» PROBLEM DETAILS: Read the excerpt on B2B sales and name the long poem by WH Auden that it quotes.

» EXCERPT TO READ:
------------------------

2 min readMay 10, 2021

Here’s something to ask yourself.

Are you afraid to change?

Consider this quote from WH Auden’s long poem The Age of Anxiety:

“We would rather be ruined than changed. We would rather die in our dread
Than climb the cross of the moment and see our illusions die.”

Auden accurately captured the state of B2B sales as it is practiced today.

Too many sellers would rather keep selling the way they do, knowing full well that it doesn’t work as it could or should, than leave their comfort zones and confront the truth of its fundamental failure.

Would you rather fail than change? Do you have the courage to change?

Because the only future you need to dread is the one that looks like today.

Which is the problem. Technology notwithstanding, B2B selling today looks an awful lot like it did 20, 30 and 40 years ago. Sellers repeat the same bad sales behaviors from decades ago. Sellers make the same mistakes with buyers. Buyers still don’t believe sellers have value to add. Sellers fail at the same high rates.

Auden hit it right on the mark. We’re too timid. And fearful of change.

It seems that sellers would rather limit their futures than give up the illusion that they’re on the right track today.

Which is ironic because isn’t that the argument that sellers make to their buyers everyday about the dangers of sticking with the status quo?

Changing how you sell starts with you.

Start by asserting control over your personal selling process.

Take the time to analyze what you do that makes a difference in the moments that matter.

Focus on what you can learn to grow as a person; to improve your ability to connect and build trust with your buyers.

Experiment with how you behave in front of buyers. Do really understand the things that you do or say that actually influence the choices of your buyers?

------------------------

» RAW DATA:
Simulation summary

Pd12In3Sn (P4/mmm) by r2SCAN => permittivity at 633 nm (ε1) -13, permittivity at 633 nm (ε2) 29
BaCu₂Si₂ (I4/mmm, No. 139) by r2SCAN => permittivity at 633 nm (ε1) 0.55, permittivity at 633 nm (ε2) 10
MoZn₁₃ (C2/m, No. 12) by r2SCAN => permittivity at 633 nm (ε1) 5.4, permittivity at 633 nm (ε2) 31
Sc₂FeNiC (P4/mmm, No. 123) by r2SCAN => permittivity at 633 nm (ε1) 3.3, permittivity at 633 nm (ε2) 15
MgZn₆Ga₁₂ (R-3, No. 148) by r2SCAN => permittivity at 633 nm (ε1) -38, permittivity at 633 nm (ε2) 26
PdAgAu₆ (Amm2, No. 38) by r2SCAN => permittivity at 633 nm (ε1) -9.0, permittivity at 633 nm (ε2) 10
Pd₅AuZn₄ (P4/mmm, No. 123) by r2SCAN => permittivity at 633 nm (ε1) -8.1, permittivity at 633 nm (ε2) 13
Fe₂Ga (P-62m, No. 189) by r2SCAN => permittivity at 633 nm (ε1) -3.0, permittivity at 633 nm (ε2) 18
WPt₆Cu₅ (Cmmm, No. 65) by r2SCAN => permittivity at 633 nm (ε1) -6.3, permittivity at 633 nm (ε2) 35
MgIn₉Ga₂ (P4/mmm, No. 123) by r2SCAN => permittivity at 633 nm (ε1) -44, permittivity at 633 nm (ε2) 17
Pd4AuAl (C2/m) by r2SCAN => permittivity at 633 nm (ε1) -8.5, permittivity at 633 nm (ε2) 16
Y₂Pd₂Cu₃ (C2/m, No. 12) by r2SCAN => permittivity at 633 nm (ε1) -8.4, permittivity at 633 nm (ε2) 12
Sc₂Ni₄Al₃ (Cmce, No. 64) by r2SCAN => permittivity at 633 nm (ε1) -5.4, permittivity at 633 nm (ε2) 18
MgHfCoIr (F-43m, No. 216) by r2SCAN => permittivity at 633 nm (ε1) 5.3, permittivity at 633 nm (ε2) 18
Y₃Pd₂Ge₄ (C2/m, No. 12) by r2SCAN => permittivity at 633 nm (ε1) -1.2, permittivity at 633 nm (ε2) 16
CuAg₂Zn₃ (Cmmm, No. 65) by r2SCAN => permittivity at 633 nm (ε1) -13, permittivity at 633 nm (ε2) 3.8
PdAgZn₄ (Cmmm, No. 65) by r2SCAN => permittivity at 633 nm (ε1) -16, permittivity at 633 nm (ε2) 12
La8SiAs3Te4 (R-3m) by r2SCAN+rVV10 => permittivity at 633 nm (ε1) 6.4, permittivity at 633 nm (ε2) 3.7
Hf₂Ta₂C₃ (C2/m, No. 12) by r2SCAN => permittivity at 633 nm (ε1) 3.1, permittivity at 633 nm (ε2) 16
Hg₂InSe (C2/m, No. 12) by r2SCAN+rVV10 => permittivity at 633 nm (ε1) 11, permittivity at 633 nm (ε2) 18
Ca₂PtCu (Amm2, No. 38) by r2SCAN => permittivity at 633 nm (ε1) -1.8, permittivity at 633 nm (ε2) 13
Y3Cu2Al (P4/mmm) by r2SCAN => permittivity at 633 nm (ε1) -1.0, permittivity at 633 nm (ε2) 18
CuRhO3 (Cmmm) by r2SCAN+U => permittivity at 633 nm (ε1) 4.3, permittivity at 633 nm (ε2) 6.6
Ca₂Pt₃Zn (R-3m, No. 166) by r2SCAN => permittivity at 633 nm (ε1) -0.16, permittivity at 633 nm (ε2) 17
MgPdPtGa (F-43m, No. 216) by r2SCAN => permittivity at 633 nm (ε1) -8.1, permittivity at 633 nm (ε2) 6.0
Y5CuAu4 (P4/mmm) by r2SCAN => permittivity at 633 nm (ε1) -3.4, permittivity at 633 nm (ε2) 5.2
Ba2In2Bi2Sb (C2/m) by r2SCAN+rVV10 => permittivity at 633 nm (ε1) 2.3, permittivity at 633 nm (ε2) 12
HfZr₃Cu₂ (P4/mmm, No. 123) by r2SCAN => permittivity at 633 nm (ε1) -5.5, permittivity at 633 nm (ε2) 19
Ti₅ZnAl₂ (I4/mmm, No. 139) by r2SCAN => permittivity at 633 nm (ε1) -2.2, permittivity at 633 nm (ε2) 18
YIn2Sn2 (Cmcm) by r2SCAN => permittivity at 633 nm (ε1) -19, permittivity at 633 nm (ε2) 25
La₃Mg₃AuTl₂ (P-62m, No. 189) by r2SCAN => permittivity at 633 nm (ε1) -5.5, permittivity at 633 nm (ε2) 22
MgZr₄Zn₃ (P4/mmm, No. 123) by r2SCAN => permittivity at 633 nm (ε1) 5.9, permittivity at 633 nm (ε2) 27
Task: estimate the LDA result for a Pb dopant on an In site in Y₃Rh₂AgIn₃ (space group P6̄2m, no. 189) (16.7% Pb doping).
Answer: density of states within about 0.4 eV of the Fermi energy 0.587 states/eV per atom

Task: estimate the r2SCAN+rVV10 result for a Ni dopant on a Fe site in Ba₂FeTaO₆ (barium iron tantalate) (space group Fm3̄m, no. 225) (1 out of 4) (remark: not the ground state).
Answer: total spin magnetic moment of the cell 16 μB and highest spin moment of any atom 4.077 μB

Q: What does HSE06 give for the (1 0 0) MgZnS₂ surface (space group Pmn2₁, no. 31) (slab thickness = 11.7 Å)?
A: The EA is 2.9 eV.

Task: estimate the MS0 result for a neutral Cd vacancy (site 5 of 6) in Cd2SeTe (space group Pmm2) (24-atom cell).
Answer: calculated energy separation between the highest filled and lowest empty states 0.000 eV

------------------------

» REPLY TO THE EXERCISE: The Age of Anxiety